Filed under: Booktalks! — juliedevries @ 12:23 pm

Gruen, Sara.  Water for Elephants.. Toronto: Harper-Collins, 2006.

He didn’t really expect them to show up—they never really do, and when they do show up, it seems like a chore, and they have a constant eye on their watch, waiting for five o’clock as if it can’t come soon enough.  “They” visit their dad irregularly.  It’s a chore to visit “dad” in the nursing home.  They assured him at the time that it wasn’t really a nursing home, rather an “assisted living” home, where he could get the help he needed after his fall.  He is a retired veterinarian and they are his 5 children and several grandchildren who he resents for having put him in this place rather than taking him into their homes to care for him.  He drifts in and out of memories.  He is Jacob Jankowski and he loves elephants.

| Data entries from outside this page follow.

Computed values

We ran r2SCAN on ordered Ge0.1Si0.9 (Cm, monoclinic) (at 3 GPa) and found that its calculated smallest direct gap is 1.096 eV.

When ordered Ge0.25Si0.75C (Cm, monoclinic) is calculated with HSEsol, the calculated smallest direct gap is 3.699 eV.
Simulation summary

* Fe3PtPd [P4mm]: GGA-PBE volume per atom 14 Å3/atom
* rhombohedral MgFeO2 [#166]: PET-OMat-S (machine-learned potential) volume per atom 10 Å3/atom
* orthorhombic HfZr2CN2 [#44]: SevenNet-0 (machine-learned potential) volume per atom 12 Å3/atom
* NbMo2 [P-3m1]: GGA-PBEsol volume per atom 16 Å3/atom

HSE06 gives Y3As5O12 in R3 a net spin moment of 0.00 Bohr magnetons per atom. HSEsol gives AgAlTe2 in I-42d a net spin moment of 0.00 Bohr magnetons per atom. r²SCAN+rVV10 gives GaYCaGeTe2 in R-3m a net spin moment of 0.00 Bohr magnetons per atom. r²SCAN gives dirhenium heptoxide in P21/c a net spin moment of 0.00 Bohr magnetons per atom.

DFT results

## tetragonal Zn2TiO4 (dizinc titanate) [No. 95]
r2SCAN with the gap of HSE06, with independent particles results
film's extinction coefficient k at 633 nm: 0.00
film's refractive index n at 633 nm: 2.15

GeSnC2 (space group R3m), (11-20) surface, 5.1 Å film by PET-OMat-S (machine-learned potential) => E$_{surf}$ 0.72 J m-2
SrBiO$_2$I(100) slab (space group #63), 8.8 Å slab by DFT (r2SCAN) => E$_{surf}$ 0.92 J m-2
ordered Mg$_{0.25}$Cd$_{0.25}$Zn$_{0.5}$O(11$\bar{2}$0) slab (space group #156), 5.0 Å slab by DFT-PBEsol => E$_{surf}$ 1.01 J m-2
ordered InP$_{0.5}$As$_{0.5}$(11$\bar{2}$0) slab (space group #160), 10.6 Å slab by rev-vdW-DF2 (remark: doubtful: it includes the strain energy of another functional's geometry) => E$_{surf}$ 0.65 J m-2
SrZn$_2$Sb$_2$(10$\bar{1}$1) slab (space group #164), 6.9 Å slab by PET-OMat-S (machine-learned potential) => E$_{surf}$ 0.45 J m-2
PbCaO$_2$(100) slab (space group #51), 4.9 Å slab by DFT-PBE => E$_{surf}$ 0.26 J m-2
Na$_6$ZnSn$_2$(010) slab (space group #12), 10.9 Å slab by PET-OMAD-S (machine-learned potential) => E$_{surf}$ 0.38 J m-2
BAl$_2$As$_2$Sb(100) slab (space group #44), 5.8 Å slab by DFT (LDA) (remark: doubtful: it includes the strain energy of another functional's geometry) => E$_{surf}$ 1.00 J m-2
rutile-type CaBr$_2$(001) slab, 11.0 Å slab by SCAN (remark: doubtful: it includes the strain energy of another functional's geometry) => E$_{surf}$ 0.39 J m-2
AgIn(11$\bar{2}$0) slab (space group #187), 8.1 Å slab by DFT-PBE => E$_{surf}$ 0.38 J m-2
ordered Ba$_{0.1}$Sr$_{0.1}$Ca$_{0.8}$(110) slab (space group #83), 12.4 Å slab by DFT (r2SCAN) (remark: doubtful: it includes the strain energy of another functional's geometry) => E$_{surf}$ 0.57 J m-2
ZrTiN(100) slab (space group #31), 6.4 Å slab by DFT (LDA) => E$_{surf}$ 2.71 J m-2
In2Ga2AlAs5 (space group R3m), (11-20) surface, 4.2 Å film by DFT-PBE => E$_{surf}$ 0.40 J m-2
ordered Hf$_{0.5}$Zr$_{0.5}$C(10$\bar{1}$0) slab (space group #166), 4.7 Å slab by DFT-PBE (remark: doubtful: it includes the strain energy of another functional's geometry) => E$_{surf}$ 3.98 J m-2
Ta2O5 (space group Cmmm), (010) surface, 6.6 Å film by RPBE => E$_{surf}$ 0.52 J m-2
stishovite (SiO$_2$), (100) slab, 8.4 Å slab by SevenNet-0 (machine-learned potential) => E$_{surf}$ 1.07 J m-2 [experimental value: SiO2 (amorphous): mean surface energy 0.26 J/m² (siloxane (Si-O-Si) surface)]
LaCoSi(100) slab (space group #129), 4.1 Å slab by DFT-PBE => E$_{surf}$ 1.20 J m-2
C$_7$Si(11$\bar{2}$0) slab (space group #156), 5.3 Å slab by DFT-PBE (remark: doubtful: it includes the strain energy of another functional's geometry) => E$_{surf}$ 0.63 J m-2
BaCoMnGe$_2$(010) slab (space group #43), 5.3 Å slab by SevenNet-0 (machine-learned potential) => E$_{surf}$ 0.77 J m-2
ordered Mg$_{0.25}$Cd$_{0.5}$Hg$_{0.25}$Se(010) slab (space group #8), 6.4 Å slab by PET-MAD-S 1.6 (machine-learned potential) => E$_{surf}$ 0.40 J m-2
TiAlN2 (space group P3m1), (11-20) surface, 7.9 Å film by DFT (LDA) (remark: doubtful: it includes the strain energy of another functional's geometry) => E$_{surf}$ 1.96 J m-2
MgGeO$_3$ ilmenite(0001) slab, 9.2 Å slab by RPBE => E$_{surf}$ 0.74 J m-2
AuCd-type MoPt(100) slab, 6.8 Å slab by PET-MAD-S 1.6 (machine-learned potential) => E$_{surf}$ 2.58 J m-2
CuNiAl(100) slab (space group #107), 5.9 Å slab by PET-OMat-S (machine-learned potential) => E$_{surf}$ 1.89 J m-2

Even though it has become rather difficult to remember some of life’s many details, the one thing that ninety-something year-old Jacob has been able to remember is that the circus is coming to town tomorrow, and he gets to go if his family remembers to visit and take him.  Should he count on them?

It has been nearly 70 years since the great Depression when he was 23 and writing his exams for veterinary school at Cornell University.  He didn’t finish. His parents were killed in a car accident, leaving him penniless, and he dropped out, walking out of his final exams and subsequently hopping a train.  He had thought he was in love.  But it turns out he was not.  Catherine, from back home was not the girl for him.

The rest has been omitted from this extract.